When representatives of the Polish Underground State approved the new anchor sign, it became more popular than the tortoise, which was a year older and also appeared on the walls of occupied cities as part of the so-called small sabotage. Its meaning, however, was different. The tortoise urged the Polish population to work slowly to make it more difficult for the Germans to administer the General Government. The anchor was painted on the walls with hardly washable paint, but it also appeared on bus stops and notice boards.
Anna Smoleńska, pseudonym ‘Hanna’, was born in 1920 in Warsaw. During the war she became a scout in the Grey Ranks. She came from a family of professors. She was the daughter of Kazimierz Smoleński, a professor of chemistry at the Warsaw University of Technology.
From the beginning of the German occupation Smolenska was heavily involved in the youth underground. She completed a communications course and took part in the action of the Organization of Small Sabotage “Wawer”. Thanks to her skills, she became a liaison officer in the Current Propaganda Department of the Information and Propaganda Bureau (BIP) of the Main Headquarters of the Union of Armed Struggle – Home Army.

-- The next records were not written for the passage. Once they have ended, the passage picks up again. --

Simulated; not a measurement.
{"formula": "YScNiCu", "space_group": "Amm2", "property": "optical response and colour of a metal", "method": {"name": "r²SCAN", "program": "dft", "known_error": "In our tests on 21 metals, its reflectance near 633 nm missed the measured one by 4 percentage points in the median, but by 19 to 28 in copper, TiN and AuAl₂, and in an earlier test by 38 in VN."}, "notes": ["The spectrum is that of independent particles, without local fields or spin–orbit coupling. The free electrons' damping isn't calculated, but taken as 0.1 eV. The transitions between bands are smeared by 0.1 eV, and their lifetimes, which would smooth peaks and dips, are left out.", "A reflectance is a flat surface's at normal incidence, and the colour is that of its mirror reflection in daylight. They and ε are means over polarisations. The film is free-standing and has that mean ε, and the sunlight is AM1.5G. The sphere is far smaller than the wavelength, and a value for a range is a mean over photon energy.", "r²SCAN puts the filled d bands of Cu too high, so any transitions from them begin too low, in a true metal by some tenths of an eV.", "The lowest plasmon is taken as the first energy at which ε₁ rises through zero with an ε₂ under 2, or under 5 if that zero is sharp. The strongest peak of energy loss can lie far higher. Over 8 eV ε₁ often grazes zero, so the plasmon can be many eV wide, and another zero could have counted. Its energy hasn't been tested against measurement."], "structure": {"cell": {"a": 4.284, "b": 3.581, "c": 9.829}, "sites": [["Y", "2a", 0, 0, 0], ["Sc", "2b", 0.5, 0, 0.2802], ["Ni", "2a", 0, 0, 0.719], ["Cu", "2b", 0.5, 0, 0.5761]], "relaxed_in": "r²SCAN", "starting_structure": "a calculated one from the Alexandria database"}, "values": {"unscreened_plasma_energy_of_free_electrons_eV": 3.95, "least_unscreened_plasma_energy_over_polarisations_eV": 3.0, "polarisation_of_plasmon_and_onset": "along a", "lowest_plasmon_eV": 13.11, "interband_onset_eV": null, "reflectance_percent": {"450 nm": 49, "550 nm": 53, "633 nm": 58, "650 nm": 58}, "permittivity_at_633_nm": {"ε1": -5.5, "ε2": 17}, "interband_ε2": {"0.5 eV": 67, "0.75 eV": 55, "1 eV": 33, "1.25 eV": 25, "1.5 eV": 20, "2 eV": 16, "3 eV": 11, "5 eV": 6.1}, "plasmonic_quality_−ε1/ε2_at_633_nm": 0.32, "colour_CIELAB": {"L*": 78, "a*": 1, "b*": 5, "C*": 5}, "sunlight_absorbed_by_an_opaque_piece_percent": 39, "daylight_through_a_10_nm_film_percent": 30, "width_of_hyperbolic_range_eV": 0.0, "absorption_of_a_small_sphere_in_water_um2_per_um3": {"400 to 700 nm": 20, "700 to 1350 nm": 6.2}, "mean_interband_ε2_from_800_to_2500_nm": 39}, "ground_state": {"method": "r²SCAN", "program": "dft", "energy_above_hull_meV_per_atom": 56, "magnetic_order": "none"}, "notes_on_the_results": {"notes": ["The free electrons' plasma energy is 3.95 eV (4.4 along a, 4.3 along b and 3.0 along c). The plasmon is given for light polarised along a, where the crystal conducts best. That polarisation's ε₁ first rises through zero at 2.43 eV, but with an ε₂ of 11 that is too damped to count as a plasmon. The lowest zero that is sharp, or has little loss, is the plasmon at 13.11 eV.", "Up to 8 eV, the mean ε₂ of the transitions between bands has a local peak of 4.3 at 7.4 eV. For light polarised along a, the ε₂ of the transitions between bands is already over 1 at 0.3 eV, the lowest energy that is looked at, so no onset is given. A clear window, in which it stays under 1 just above the plasmon, is looked for only where the plasmon lies under 5 eV.", "At 633 nm, by axis, ε is −2.8 + 13i along a, −7.1 + 17i along b and −6.5 + 22i along c. Depending on the polarisation, it reflects 51% along a, 61% along b and 61% along c, a contrast of 10 points.", "The absorption of a small sphere of it in water has no strong, clear peak between 0.5 and 5 eV, but rises to 88 μm² per μm³ by 5 eV. The sphere's plasmon needs ε₁ near −3.5 and a small ε₂.", "From 6.70 eV to 7.35 eV, ε₁ is negative for one polarisation and positive for another, and that is the widest of several such stretches. But to count as hyperbolic it has to be larger in size than ε₂ in both, and no such range is 0.05 eV wide. Within that stretch it comes nearest at 7.16 eV, where ε is 1.6 + 4.0i along a, −0.47 + 3.4i along b and −1.2 + 2.4i along c."]}, "run_times": {"this_property": ["r²SCAN single point with independent-particle optics (4 atoms, 756 k-points, 378-point k-mesh for the optics, 69 bands, k·p interpolation between the k-points): 50 s on 4 vCPUs (AMD EPYC)."]}}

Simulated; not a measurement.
{"formula": "Zr2AuGa3", "space_group": "Cm", "property": "relaxed structure and formation energy", "method": {"name": "r²SCAN", "program": "our DFT code", "known_error": "On alloys and other crystals with few anions or none in our tests, it missed measured formation enthalpies by 0.05 eV per atom and volumes by 1.5% on average. Its competing phases and elements may have used any of our builds. Put on one zero, their energies agreed within 0.13 meV per atom in nine of ten, but about one magnetic run in fifty ended in another state."}, "notes": ["A learned potential took the relaxation's first steps, and DFT finished it. No distortion of lower symmetry was looked for, except any that an order of spins or orbitals brings, so the crystal may be unstable against one.", "The values with spin–orbit coupling rest on a further run, with no atom moved. All the others leave it out. In our tests on six compounds, our DFT code and VASP differed by 0.01 eV per atom on average in the coupling's effect on the formation energy.", "The hull is built from a list of measured and predicted phases of these elements, in the same method. Most of those were relaxed by a learned potential and then loosely by DFT, which in a few left the potential's cell as it was.", "In our tests the cohesive energies of 22 transition metals missed by 0.4 eV per atom on average, and a compound carries its elements' errors in proportion.", "The states at the Fermi level are averaged over about 0.1 eV.", "A label such as Zr1 counts that element's sites, in the structure's order.", "The formation energy is relative to ω-Zr (lower in r²SCAN than its usual form), fcc Au and α-Ga.", "Our list of phases has no other structure of this formula, so none was compared."], "values": {"formation_energy_eV_per_atom": -0.645, "energy_above_hull_meV_per_atom": 16, "cohesive_energy_eV_per_atom": 4.53, "band_gap_eV": 0.0, "states_at_fermi_level_per_eV_per_atom": 0.39, "unenhanced_sommerfeld_coefficient_mJ_per_K2_per_mol_of_atoms": 0.93, "density_g_per_cm3": 9.12, "volume_Å3_per_atom": 17.87, "magnetic_order": "none", "formation_energy_with_spin_orbit_eV_per_atom": -0.661, "band_gap_with_spin_orbit_eV": 0.0, "states_at_fermi_level_with_spin_orbit_per_eV_per_atom": 0.39, "dimensions_of_bonding": 3, "is_polar": true, "nearest_neighbours_Å": {"Au–Ga": 2.5, "Ga–Ga": 2.51, "Zr–Ga": 2.9}, "neighbours": {"Zr1": "9 Ga (8 at 2.94 to 3.01 and 1 at 3.38 Å), 3 Au (2 at 3.09 and 1 at 3.23 Å) and 4 Zr (1 at 3.41, 1 at 3.49 and 2 at 3.65 Å)", "Zr2": "9 Ga (7 at 2.90 to 3.01 and 2 at 3.39 to 3.40 Å), 3 Au (2 at 2.97 and 1 at 3.02 Å) and 4 Zr (1 at 3.41, 1 at 3.49 and 2 at 3.65 Å)", "Au": "4 Ga (2 at 2.50, 1 at 2.55 and 1 at 2.66 Å) and 6 Zr at 2.97 to 3.23 Å", "Ga1": "3 Ga (1 at 2.51 and 2 at 2.52 Å), 1 Au at 2.66 Å and 6 Zr (5 at 2.90 to 3.01 and 1 at 3.38 Å)", "Ga2": "3 Ga (2 at 2.52 and 1 at 2.78 Å), 1 Au at 2.55 Å and 6 Zr (5 at 2.93 to 3.01 and 1 at 3.39 Å)", "Ga3": "2 Au at 2.50 Å, 2 Ga at 2.51 and 2.78 Å and 6 Zr (5 at 2.95 to 2.99 and 1 at 3.40 Å)"}, "lowest_mixture_of_other_formulas": [{"formula": "ZrGa2", "space_group": "Imma", "share_of_atoms": 0.5, "formation_energy_eV_per_atom": -0.642, "structure_is_from": "our own calculations"}, {"formula": "ZrAuGa", "space_group": "P-6m2", "share_of_atoms": 0.5, "formation_energy_eV_per_atom": -0.68, "structure_is_from": "the Materials Project"}], "energy_above_that_mixture_meV_per_atom": 16}, "structure": {"cell": {"a": 10.158, "b": 4.156, "c": 6.683, "beta": 130.53}, "sites": [["Zr", "2a", 0, 0, 0], ["Zr", "2a", 0.1108, 0, 0.6159], ["Au", "2a", 0.3896, 0, 0.2081], ["Ga", "2a", 0.3933, 0, 0.6097], ["Ga", "2a", 0.7091, 0, 0.4248], ["Ga", "2a", 0.7098, 0, 0.0088]], "relaxed_in": "r²SCAN", "before_relaxation": {"source": "a guess, made by putting other elements into another crystal's structure, and relaxing or resizing it with learned potentials", "space_group": "Cm", "cell": {"a": 10.301, "b": 4.123, "c": 6.735, "beta": 130.83}, "sites": [["Zr", "2a", 0, 0, 0], ["Zr", "2a", 0.129, 0, 0.6326], ["Au", "2a", 0.3993, 0, 0.2161], ["Ga", "2a", 0.4017, 0, 0.6077], ["Ga", "2a", 0.7133, 0, 0.4278], ["Ga", "2a", 0.716, 0, 0.0203]]}}, "notes_on_the_results": {"notes": ["The ZrGa₂ in the mixture lies 26 meV per atom below a measured form, which is in space group Cmmm (COD 1522709).", "The relaxed crystal is itself among the listed phases, one built by analogy with a form of Zr₂CuGa₃.", "No lower state came from starting with parallel or opposed spins."]}, "run_times": {"relaxation_and_ground_state": ["The learned potential PET-MAD, first guess at the structure, which DFT may not use (6 atoms): 12 s on 4 vCPUs (AMD EPYC).", "Our DFT code, r²SCAN single point, 8 runs (6 atoms): from 10 s (288 k-points, light settings) to 29 s (864 k-points) on 4 vCPUs (AMD EPYC), summing to 2.5 min.", "Our DFT code, r²SCAN single point, 4 runs (12 atoms, spin-polarised, light settings): from 13 s to 23 s (both of those: 144 k-points) on 16 vCPUs (AMD EPYC), summing to 63 s.", "Our DFT code, r²SCAN relaxation (6 atoms, 360 k-points, 7 steps): 16 s on 16 vCPUs (AMD EPYC).", "Our DFT code, r²SCAN single point with band energies (6 atoms, 450 k-points, bands at 577 k-points): 16 s on 16 vCPUs (AMD EPYC).", "Our DFT code, r²SCAN single point with density of states (6 atoms, 192 k-points, 1,536-point k-mesh for the density of states): 12 s on 16 vCPUs (AMD EPYC).", "Our DFT code, r²SCAN+SOC single point with density of states (6 atoms, 192 k-points, 1,536-point k-mesh for the density of states): 35 s on 16 vCPUs (AMD EPYC).", "Together these used 49 vCPU-minutes."]}}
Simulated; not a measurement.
{"formula": "Zn5TeSe4", "space_group": "I-4m2", "property": "dielectric response", "method": {"name": "r²SCAN perturbation theory, at 0 K", "program": "dft", "known_error": "In our tests against measurements, in r²SCAN, electronic permittivities of main-group and closed-shell compounds were typically 4% too high (65 crystals), and static ones under 20 were 4% off (85, mostly measured at room temperature)."}, "notes": ["The indices and the reflectance, at normal incidence, hold well below the gap and above the vibrations, and the polarisability is by Clausius and Mossotti's relation. A single permittivity is a mean over directions, and the single index and the reflectance follow from the mean electronic permittivity. The principal indices are listed lowest first, and the birefringence is their spread.", "Tensors have x along a and y in the plane of a and b, and a Born tensor is that of the atom at its site's listed position, with a row for each direction of the field. An element's sites are numbered in the structure's order.", "The listed frequencies are harmonic, at Γ and transverse, with each degenerate set given once. Stability away from Γ wasn't calculated.", "The static permittivity is for a cell that keeps its shape, so it leaves out any part from a piezoelectric strain.", "The values leave out spin–orbit coupling.", "The remaining notes are on the crystal's structure and ground state.", "The gap in r²SCAN is typically 20 to 30% too narrow, by our tests.", "With spin–orbit coupling a gap in r²SCAN is usually too narrow, so it needn't be nearer the real one than the gap without."], "caution": "Some of these results are doubtful; see the notes after them.", "values": {"static_permittivity": 9.81, "electronic_permittivity": 6.75, "ionic_permittivity": 3.06, "refractive_index": 2.6, "principal_refractive_indices": [2.593, 2.6, 2.6], "birefringence": 0.007, "reflectance_below_the_gap": 0.197, "electronic_polarisability_Å3_per_formula_unit": 37.4, "static_permittivity_tensor": [[9.84, 0, 0], [0, 9.84, 0], [0, 0, 9.74]], "electronic_permittivity_tensor": [[6.76, 0, 0], [0, 6.76, 0], [0, 0, 6.72]], "born_charges_e": [{"site": "Zn1", "mean": 2.12}, {"site": "Zn2", "mean": 1.97, "tensor": [[2.01, 0, 0], [0, 1.94, 0], [0, 0, 1.97]]}, {"site": "Zn3", "mean": 2.11, "tensor": [[2.14, 0, 0], [0, 2.1, 0], [0, 0, 2.1]]}, {"site": "Te", "mean": -1.75, "tensor": [[-1.67, 0, 0], [0, -1.67, 0], [0, 0, -1.9]]}, {"site": "Se1", "mean": -2.13, "tensor": [[-2.13, 0, 0], [0, -2.13, 0], [0, 0, -2.12]]}, {"site": "Se2", "mean": -2.14, "tensor": [[-2.19, 0, 0], [0, -2.19, 0], [0, 0, -2.06]]}], "infrared_active_frequencies_cm-1": [48, 53, 66, 72, 86, 157, 187, 197, 197, 200, 202, 205, 206, 230], "permittivity_that_each_adds": [0.0, 0.0, 0.0, 0.0, 0.0, 0.01, 0.21, 0.9, 0.59, 1.23, 0.02, 0.01, 0.1, 0.0], "other_optical_frequencies_cm-1": [92, 165, 213, 235], "highest_polar_longitudinal_frequency_cm-1": 239}, "structure": {"cell": {"a": 4.078, "c": 28.681}, "sites": [["Zn", "2a", 0, 0, 0], ["Zn", "4e", 0, 0, 0.1937], ["Zn", "4e", 0, 0, 0.4033], ["Te", "2c", 0, 0.5, 0.25], ["Se", "4f", 0, 0.5, 0.0483], ["Se", "4f", 0, 0.5, 0.6451]], "relaxed_in": "r²SCAN", "starting_structure": "a calculated one from the Materials Project"}, "ground_state": {"method": "r²SCAN", "program": "dft", "energy_above_hull_meV_per_atom": 15, "magnetic_order": "none"}, "notes_on_the_results": {"notes": ["The k-mesh may be coarse for the vibrations. It wasn't refined further, since a small error in their forces would change the static permittivity by under 4%.", "Of the 3.06 that the ions add to the mean permittivity, 1.23 comes from the vibration at 200 cm⁻¹ (kinetic energy 51% Zn and 48% Se), 0.90 from that at 197 cm⁻¹ (61% Zn, 28% Se and 10% Te) and 0.59 from that at 197 cm⁻¹ (53% Se and 46% Zn). The lowest vibration that adds 0.1 or more is at 187 cm⁻¹ (61% Zn and 38% Te), and adds 0.21. The polar vibrations' mean frequency, weighted by what each adds and taken over inverse squares, is 198 cm⁻¹.", "The lowest optical vibration's kinetic energy is 46% Zn, 31% Te and 23% Se, and the highest one's 55% Zn and 45% Se."]}, "run_times": {"this_property": ["r²SCAN DFPT Γ-point phonons, permittivity and Born charges with their ground state (10 atoms, 81 k-points, 392-point k-mesh for the density and further k-points of its own for the field's response): 68 s on 16 vCPUs (AMD EPYC)."]}}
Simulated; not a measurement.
{"molecule": "SiCl2(NHMe2)", "what": "The cross section and rate for the ionisation of dichloro(dimethylamine)silicon by electrons, with its polarisability, in the gas", "formula": "C2H7Cl2NSi", "ligands": {"NHMe2": "dimethylamine"}, "about": "Each species is calculated as one molecule in vacuum, in its lowest form found. Molecules are chosen to fill series, and some have never been made.", "series": ["The ions of MCl2(NHMe2), in the gas", "The ions of SiCl2L (L neutral), in the gas"], "method": {"structure": "The lowest form found of the neutral, a singlet, from starts that the learned potential OrbMol-v2 proposed. It was relaxed in ωB97X-D3(BJ), in PySCF.", "cross_section": "The binary-encounter-Bethe (BEB) model of Kim and Rudd (Phys. Rev. A 50, 3954), a formula with no fitted constant, on the binding and kinetic energies of Hartree–Fock orbitals from PySCF 2.15.1. Those are in def2-TZVP. The highest level is moved to ωB97M-V's vertical ionisation energy, and the others keep Hartree–Fock's, which are often too deep. The rates depend strongly on those levels, so they're rougher than the peak. It's the total over all the ions that a collision gives, but leaves out excitation followed by autoionisation. Atoms beyond Ne have that basis uncontracted, and SBKJC core potentials, after Huo and Kim (Chem. Phys. Lett. 319, 576). Ionisation from those cores is left out.", "dipole_and_polarisability": "ωB97M-V without its VV10 term, in PySCF, with all electrons in x2c-TZVPPall and diffuse functions. The polarisability is the electronic part alone, from the dipole in small static fields."}, "checks_against_measurements": ["On 21 measured peak cross sections of main-group molecules (organics, etchants and a few radicals), BEB is off by a mean of 1.41 Å² (15.7%), which passes the limit of 20% that was set beforehand, as do its trends. It had no case like this one, so this counts as unchecked.", "The rates, and the cross sections away from the peak, aren't checked.", "On 16 measured polarisabilities (of hydrides, halides, three metallocenes and OsO4), ωB97M-V is off by a mean of 0.31 Å³ (3.6%), which passes the limit of 6% that was set beforehand, as do its trends. It had no case like this one, so this counts as unchecked."], "vertical_ionisation_energy_eV": {"ωB97M-V": 8.35, "PBE0-D3(BJ)": 8.16, "r²SCAN-D4": 8.04, "B2GP-PLYP-D3(BJ)": 8.23, "CCSD(T)": 8.35}, "Hartree–Fock_orbitals_[binding_eV,kinetic_eV,electrons]": [[8.5, 17.6, 2, "moved to the ionisation energy"], [11.4, 24.7, 2], [11.9, 23.6, 2], [12.1, 26.5, 2], [12.9, 20.7, 2], [13.6, 22.6, 2], [13.8, 31.8, 2], [15.5, 32.2, 4], [16.2, 27.7, 2], [16.8, 20.7, 2], [17.9, 35.0, 2], [19.4, 29.3, 2], [20.3, 29.3, 2], [25.2, 37.5, 2], [27.3, 36.8, 2], [28.6, 15.3, 2], [29.3, 13.6, 2], [35.2, 46.9, 2], [307.4, 435.9, 4], [426.0, 601.9, 2]], "BEB_cross_section_Å²": {"10 eV": 0.479, "12 eV": 1.1, "15 eV": 3.01, "20 eV": 6.8, "30 eV": 12.2, "50 eV": 16.6, "70 eV": 17.3, "100 eV": 16.6, "200 eV": 12.9, "500 eV": 7.4, "1000 eV": 4.45}, "its_peak": {"eV": 70, "Å²": 17.3}, "BEB_rate_coefficient_for_Maxwellian_electrons_m³_per_s": {"kT = 2 eV": {"value": 6.6e-16, "with_the_methods'_highest_and_lowest_ionisation_energies": [6.6e-16, 7.7e-16]}, "kT = 3 eV": {"value": 4.4e-15, "with_the_methods'_highest_and_lowest_ionisation_energies": [4.4e-15, 4.9e-15]}, "kT = 5 eV": {"value": 2.6e-14, "with_the_methods'_highest_and_lowest_ionisation_energies": [2.6e-14, 2.7e-14]}, "kT = 10 eV": {"value": 1.3e-13, "with_the_methods'_highest_and_lowest_ionisation_energies": [1.3e-13, 1.3e-13]}}, "in_ωB97M-V": {"dipole_moment_D": 6.05, "mean_polarisability_Å³": 14.4}, "atoms_in_ωB97X-D3(BJ)_Å": "Si 0.000 0.000 0.000; Cl -1.819 1.006 0.521; Cl 0.472 -0.794 1.933; C -1.838 -1.460 -1.684; N -1.028 -1.674 -0.467; C -0.107 -2.819 -0.622; H -2.367 -2.383 -1.966; H -2.558 -0.654 -1.501; H -1.165 -1.161 -2.501; H -1.643 -1.835 0.328; H -0.660 -3.724 -0.917; H 0.629 -2.571 -1.400; H 0.418 -2.990 0.326", "run_times": ["ωB97X-D3(BJ) relaxations of a neutral species, with its vibrations, and its single points in four functionals and with spin–orbit coupling, and its ions at that structure, its Hartree–Fock orbitals and its dipole in small fields, in PySCF (13 atoms): 279 s on 8 vCPUs (AMD EPYC)."]}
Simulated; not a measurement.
{"formula": "Li2MnF4", "space_group": "P4_322", "property": "refractive index and optical absorption", "method": {"name": "r²SCAN+U by independent particles, moved to HSE06's gap, without excitons, local fields, phonons or spin–orbit coupling", "program": "dft", "known_error": "We have no test on magnets, and in our tests on 54 other crystals with direct gaps over 1.2 eV, it missed the refractive index measured below the gap by 3% on average."}, "notes": ["In a magnet one shift for all transitions is crude, and those within an ion's own shell, which colour many such crystals, are missing.", "The onsets share the error of HSE06's gap. We have no test on such salts of divalent manganese, and in our tests on ten ionic halides without moments, to which it gave 4 to 6 eV, HSE06 was 1.1 to 2.6 eV narrower than the measured band gap.", "The remaining notes are on the crystal's structure and ground state.", "In our tests on five chlorides and bromides, the gap in r²SCAN with a U was up to 1.5 eV too narrow. We have tested no fluoride, whose gap may be several eV too narrow.", "r²SCAN+U can choose the wrong magnetic order, or give one to a crystal that really has none."], "caution": "The crystal's structure or ground state is in some doubt; see the notes after the results.", "values": {"refractive_index_at_long_wavelengths": 1.43, "electronic_permittivity": 2.04, "refractive_index_at_589_nm": 1.44, "refractive_index_at_589_nm_by_polarisation": {"across c": 1.44, "along c": 1.43}, "birefringence_at_long_wavelengths": 0.001, "birefringence_at_589_nm": 0.001, "abbe_number": 87, "onset_of_direct_absorption_at_1_per_μm_eV": 6.41, "onset_above_band_gap_eV": 1.03, "onset_of_direct_absorption_at_10_per_μm_eV": 9.25, "direct_absorption_at_589_nm_per_μm": 0, "efficiency_of_an_ideal_solar_cell_0.5_μm_thick_by_direct_absorption_percent": 0.0}, "structure": {"cell": {"a": 6.008, "c": 8.422}, "sites": [["Li", "4a", 0, 0.2113, 0], ["Li", "4c", 0.2508, 0.2508, 0.625], ["Mn", "4b", 0.5, 0.2223, 0], ["F", "8d", 0.0026, 0.2402, 0.7636], ["F", "8d", 0.247, 0.4771, -0.0006]], "relaxed_in": "r²SCAN+U (U = 1.7 eV on Mn)", "starting_structure": "a calculated one from the Alexandria database"}, "ground_state": {"method": "r²SCAN+U", "program": "dft", "energy_above_hull_meV_per_atom": 34, "magnetic_order": "ferromagnetic", "kind_of_order_is_decided_in_this_method": false}, "notes_on_the_results": {"notes": ["Every transition is moved up by 1.23 eV, which makes the least direct gap 5.38 eV, as in HSE06. That is also its band gap.", "The transition across r²SCAN+U's least direct gap, at Γ, is forbidden or nearly so: its Kane energy 2|p|²/m is under 0.01 eV. No transition at that point up to 3.0 eV higher has a mean Kane energy of 1 eV.", "Direct absorption that is under 1 per μm, but can still matter in a thick piece, begins at the least direct gap of 5.38 eV.", "Some polarisation reaches 1 per μm at 6.24 eV, and at 6.50 eV all of them do, a spread of 0.26 eV. By axis, it is first reached at 6.50 eV across c and 6.24 eV along c.", "The remaining notes are on the crystal's structure and ground state.", "The magnetic order is undecided, since the lowest states are too close to rank with confidence.", "The gap depends on the order: in r²SCAN+U and on the same k-points, another state, with opposed spins and no net moment, has a gap that is 0.34 eV wider."]}, "run_times": {"this_property": ["HSE06 single point with band energies (28 atoms, 3×3×3 k-mesh, bands at 6 k-points, spin-polarised): 2.0 min on 16 vCPUs (Intel Xeon).", "r²SCAN+U single point with independent-particle optics (28 atoms, 144 k-points, 36-point k-mesh for the optics, 200 bands, k·p interpolation between the k-points, spin-polarised): 65 s on 16 vCPUs (Intel Xeon).", "r²SCAN+U single point with independent-particle optics (28 atoms, 144 k-points, 1 k-point for the optics, 64 empty bands, spin-polarised): 63 s on 16 vCPUs (Intel Xeon).", "Together these used 66 vCPU-minutes."]}}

She was also a liaison officer for Maria Straszewska – the secretary of the editorial board of the “Information Bulletin”. Unfortunately, after an unsuccessful attempt to arrest the editor-in-chief of that magazine, as a result of a “slip-up”, the Gestapo arrested Smoleńska together with her parents, sister, her brother and his wife on 3 November 1942. After being incarcerated at the Pawiak prison, despite a tough investigation, she did not denounce anyone. She was therefore deported to Auschwitz concentration camp, where she was given the camp number 26008. She died of typhus. Three members of her family also died in the camp. Her father, after a tough investigation, was shot by the Gestapo in the ruins of the Warsaw Ghetto in May 1943.
The only member of the family who survived the war was Anna’s older brother Stanislaw, a Polish Radio employee before and after the war.